The MOU also provides that “in appropriate cases and to the extent allowable under law, the agencies will determine whether to conduct coordinated investigations and inspections, where doing so would facilitate and not delay enforcement action.” This language could incentivize employees and/or unions to simultaneously file unfair labor practice charges along with OSHA complaints. Of course, such dual filings may be legitimate, but sometimes, they are not. They are part of a strategy to put pressure on an employer for a different purpose completely unrelated to safety and health. 

In addition, the MOU places government officials in the position of interpreting laws and regulations that are outside of their expertise. The MOU directs OSHA to counsel employees who have failed to meet OSHA deadlines for 11(c) retaliation claims to file unfair labor practice charges with the NLRB. The NLRB has a longer time period within which to file unfair labor practice charges than the time period within which OSHA retaliation claims must be filed. 

And the NLRB will likewise “promptly share with OSHA information related to workers currently or likely exposed to safety hazards or suspected violations that OSHA enforces and/or encourage affected individual(s), representatives or labor organizations to promptly contact OSHA.” The MOU directs the agencies to conduct reciprocal training for their employees on labor and workplace safety laws to help implement the MOU.

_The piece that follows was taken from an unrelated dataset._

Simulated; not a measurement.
{"formula": "FeIr4Al5", "space_group": "P4/mmm", "property": "Mössbauer parameters", "of": {"nucleus": "193Ir"}, "method": {"name": "r²SCAN", "program": "our DFT code", "known_error": "In our tests its isomer shifts missed 7 measured ones by 0.12 mm/s on average, of a range of 2.5, but none was in an alloy."}, "notes": ["The parameters are for atoms at rest. They are calculated with harder PAW data than usual. Velocities are for the γ ray of 73 keV. The splitting has the sign of eQVzz, for the ground level's tabulated quadrupole moment Q of +751 mb (Stone, IAEA, INDC(NDS)-0833, 2021). A site's number counts its element's sites in the structure's order.", "The isomer shift is against Ir metal, from the density at the nucleus by a straight line that is fitted to the measured shifts of 7 sites. So few sites make the known error itself unsure, and five of them are complex ions, which we calculated in salts of our own choice. We have compared this nucleus's splitting with measurement in only one oxide, where they agreed.", "Spin–orbit coupling is left out, which can move the gradients at and beside Ir. In our tests it moved some heavy elements' by next to nothing, and Bi's in Bi₂Se₃ by over half.", "In our repeats, our DFT code's and VASP's largest splittings of this nucleus differed by over a quarter in 8 of 34 crystals.", "The remaining notes are on the crystal's structure and ground state.", "r²SCAN puts the magnetic metals Cr, Fe and Co too low in energy beside many of their compounds, so one that has been made can seem unstable, most of all where that element is among its competing phases."], "caution": "Some of these results are doubtful; see the notes after them.", "structure": {"cell": {"a": 2.96, "c": 14.834}, "sites": [["Fe", "1a", 0, 0, 0], ["Ir", "2g", 0, 0, 0.195], ["Ir", "2g", 0, 0, 0.3985], ["Al", "1d", 0.5, 0.5, 0.5], ["Al", "2h", 0.5, 0.5, 0.0886], ["Al", "2h", 0.5, 0.5, 0.2944]], "relaxed_in": "r²SCAN", "starting_structure": "a calculated one from the Alexandria database"}, "values": {"sites": {"Ir1": {"isomer_shift_mm_per_s": -0.34}, "Ir2": {"isomer_shift_mm_per_s": -0.41}}, "mean_isomer_shift_mm_per_s": -0.38}, "ground_state": {"method": "r²SCAN", "program": "our DFT code", "energy_above_hull_meV_per_atom": 21, "magnetic_order": "none"}, "notes_on_the_results": {"notes": ["At Ir1, a coarser mesh of k-points changes the quadrupole splitting by 0.03 mm/s.", "So its gradient, in 10²¹ V/m², isn't given as a value: Vzz = −0.44 along c and η = 0.", "By Löwdin's projections, Ir1's d orbitals hold 8.19 electrons, and dxy + dx²−y² − (dxz + dyz)/2 − dz² is −0.01, with z along the axis of Vzz; Ir2's d orbitals hold 8.19 electrons, and dxy + dx²−y² − (dxz + dyz)/2 − dz² is 0.00, with z along the axis of Vzz. These counts move charge from anions to cations, so they compare only between sites with like neighbours, and to about 0.03 electron. A positive imbalance makes Vzz more positive, but uneven p orbitals, which aren't counted, often outweigh it."]}, "run_times": {"this_property": ["Our DFT code, r²SCAN single point with electric field gradients (10 atoms, 3,136 k-points, 800 eV cutoff): 92 s on 16 vCPUs (AMD EPYC).", "Our DFT code, r²SCAN single point with electric field gradients (10 atoms, 1,350 k-points, 800 eV cutoff): 2.5 min on 4 vCPUs (AMD EPYC).", "Our DFT code, r²SCAN single point (10 atoms, 676 k-points): 16 s on 4 vCPUs (AMD EPYC).", "Together these used 36 vCPU-minutes."]}}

Finally, the MOU reinforces the growing movement by OSHA to expand union rights in the workplace, and the NLRB’s efforts to curb employer abuses under the NLRA that are particular to workplaces in which safety issues are prominent. This movement began in August 2023 when OSHA announced a proposed rule that would allow an outside third party selected by employees to accompany an OSHA CSHO during a “walk around” of the worksite conducted as part of an OSHA inspection.

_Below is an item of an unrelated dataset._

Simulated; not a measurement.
{"formula": "Ca3Ce2ZrN6", "space_group": "C2/m", "property": "electric field gradients and quadrupole couplings", "method": {"name": "r²SCAN", "program": "dft", "known_error": "In our tests on 74 crystals, 83 quadrupole couplings of various elements lay typically 10% from the measured ones, and within 25% four times in five, though small ones can be far off."}, "notes": ["The gradients are for atoms at rest. Vzz is the tensor's principal value of largest size. A coupling is the size of eQVzz/h, for the isotope's tabulated quadrupole moment Q (Stone, IAEA, INDC(NDS)-0833, 2021). A site's number counts its element's sites in the structure's order.", "Spin–orbit coupling is left out, which can move the gradients at and beside Ce. In our tests it moved some heavy elements' by next to nothing, and Bi's in Bi₂Se₃ by over half.", "The remaining notes are on the crystal's structure and ground state.", "The gap in r²SCAN is typically 20 to 30% too narrow, by our tests."], "caution": "Some of these results are doubtful; see the notes after them.", "values": {"sites": {"Ca1": {"Vzz_1e21_V_per_m2": -2.26, "asymmetry": 0.86, "isotope": "43Ca", "quadrupole_coupling_size_MHz": 2.23, "highest_NQR_line_MHz": 0.441}, "Ca2": {"Vzz_1e21_V_per_m2": -1.83, "asymmetry": 0.14, "isotope": "43Ca", "quadrupole_coupling_size_MHz": 1.81, "highest_NQR_line_MHz": 0.387}, "Ce": {"Vzz_1e21_V_per_m2": 15.6, "asymmetry": 0.04}, "Zr": {"Vzz_1e21_V_per_m2": 2.47, "asymmetry": 0.15, "isotope": "91Zr", "quadrupole_coupling_size_MHz": 10.5, "highest_NQR_line_MHz": 3.14}, "N1": {"Vzz_1e21_V_per_m2": 0.81, "asymmetry": 0.66, "Vzz_axis": "at 26° to its shortest bond (to Zr)", "isotope": "14N", "quadrupole_coupling_size_MHz": 0.402, "highest_NQR_line_MHz": 0.368}, "N2": {"Vzz_1e21_V_per_m2": 0.96, "asymmetry": 0.66, "Vzz_axis": "at 31° to its shortest bond (to Zr)", "isotope": "14N", "quadrupole_coupling_size_MHz": 0.475, "highest_NQR_line_MHz": 0.435}}}, "structure": {"cell": {"a": 6.028, "b": 10.447, "c": 6.002, "beta": 109.53}, "sites": [["Ca", "2a", 0, 0, 0], ["Ca", "4g", 0, 0.337, 0], ["Ce", "4h", 0, 0.167, 0.5], ["Zr", "2d", 0, 0.5, 0.5], ["N", "4i", 0.2535, 0, 0.7178], ["N", "8j", 0.2325, 0.3406, 0.7197]], "relaxed_in": "r²SCAN", "starting_structure": "a calculated one from the Alexandria database"}, "ground_state": {"method": "r²SCAN", "program": "dft", "energy_above_hull_meV_per_atom": 9, "magnetic_order": "none"}, "notes_on_the_results": {"notes": ["By Löwdin's projections, N1's p orbital along the axis of Vzz holds 1.40 electrons, and the two across it 1.40 each on average; N2's p orbital along the axis of Vzz holds 1.39 electrons, and the two across it 1.40 each on average. These counts move charge from anions to cations, so they compare only between sites with like neighbours, and to about 0.03 electron. In our tests an imbalance of under 0.2 electron followed the gradient poorly.", "Where the asymmetry is near 1, Vzz's sign and axis say little."]}, "run_times": {"this_property": ["r²SCAN single point with electric field gradients (12 atoms, 6×6×6 k-mesh): 32 s on 4 vCPUs (Intel Xeon).", "r²SCAN single point (12 atoms, 6×6×6 k-mesh): 50 s on 4 vCPUs (Intel Xeon).", "Together these used 5.5 vCPU-minutes."]}}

By way of background, current regulations specify that a CSHO can be accompanied during these inspections by an employee representative or a third-party representative with specialized safety knowledge. However, under the proposed rule, employees may select any third-party representative so long as their participation is reasonably necessary to the inspection. If this rule is implemented in its current form, employees may designate a third-party union official to serve as their walkaround representative even if the union does not represent the relevant employees in collective bargaining or has any safety experience.

Since the MOU, the NLRB and OSHA issued a joint handout to accompany the MOU which specifically notes the NLRB’s emphasis on recognizing unlawful employer-dominated labor organizations under the NLRA. Section 8(a)(2) of the NLRA prohibits the formation of “company unions” or similar groups created or supported by an employer to allow employee participation in workplace decisions. This lesser-known section of the NLRA can have particular relevance concerning employee safety committees, which are one type of employer-supported employee group that could run afoul of labor law.

If an employer creates, funds and selects employees to participate in an employee safety committee, the NLRB could determine that the group qualifies as an employer-dominated labor organization. Safety committees are encouraged and, in some states, required by OSHA. Further, such committees can play an important role in continuous safety improvement at a worksite. The MOU increases the risk that issues related to safety committees could reach the NLRB and put employers in legal jeopardy for legitimate, good-faith efforts to enhance workplace safety.

Employers without any union activity at their sites may not see much impact from the MOU. But at sites with active or percolating union activity, this MOU could be impactful. Employers should be sure they know their rights under both the Occupational Safety and Health Act and the National Labor Relations Act so that they will be prepared.